Passing and Receiving # 1

Circle Drill 1



What makes these different from most other drills is the “chaos” effect where no player can be certain to receive the ball but all must be ready in case they do. Relate this to a match and the desire of every coach to expect every member of his team to all want the ball. Encourage as much one touch passing as possible.
A starts with the ball, moves forward and passes across the area to B. Player B returns a first time pass to A who has followed his original pass. A now has a choice of playing to C or D, who must both make themselves available. Whoever is selected takes the ball forward and repeats the pattern somewhere else.
Numerous coaching opportunities now arise. The weight of pass from A to B and then back to A, the angle of support of C and D, as well as the lay off from A to set C or D on their way. Not to be forgotten is the fact that both C and D needed to be involved even though only one of them would actually receive the ball. Ideally one touch play between this group is the target but of course initially it may not be possible every time.

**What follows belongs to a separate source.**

Simulation summary

Within r²SCAN+rVV10, MgCsSb (space group P4/nmm) is found to have a highest lattice vibrational frequency of 266 1/cm, a frequency of the highest longitudinal optical (LO) mode at the Γ point of 264 1/cm, an average phonon wavenumber of 120 1/cm, a Debye temperature from the mean phonon frequency of 229 K, a maximum phonon gap of 55 1/cm and a zero-point energy correction of 22.2 meV per atom.

Hf3C2N (space group P-3m1) was studied in r²SCAN, where its electron-phonon interaction constant λ_el-ph equals 0.29, its relative contribution of the three lowest phonon branches to λ equals 13 %, its superconducting transition temperature equals 0.00 K, its superconducting Tc from anisotropic theory equals 0.00 K, its electronic specific heat coefficient γ including electron-phonon enhancement equals 2.6 mJ/(K² mol of formula units) and its Fermi-level density of states g(E_F) summed over spin equals 0.15 per eV per atom.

As the coach help each player develop an appreciation of the type of pass required in each situation.

Circle Drill #2

Where possible, if numbers and ability allow, introduce a second ball. Again this will promote a need to be aware of what is happening through the necessity to know where both balls are, and the desire to keep them apart.
For example, if A and B have exchanged passes then C and D need to be aware of where NOT to pass if they receive the ball from A. The second ball is being passed between E and F with G or H next to be involved so obviously this is a part of the circle to play away from.
In the diagram above, if B were to receive the ball directing his next pass away from the other ball would be a priority.
Player interchange is an integral part of this work and there are a number of possibilities when it comes to the rotation of players on the outside of the CIRCLE.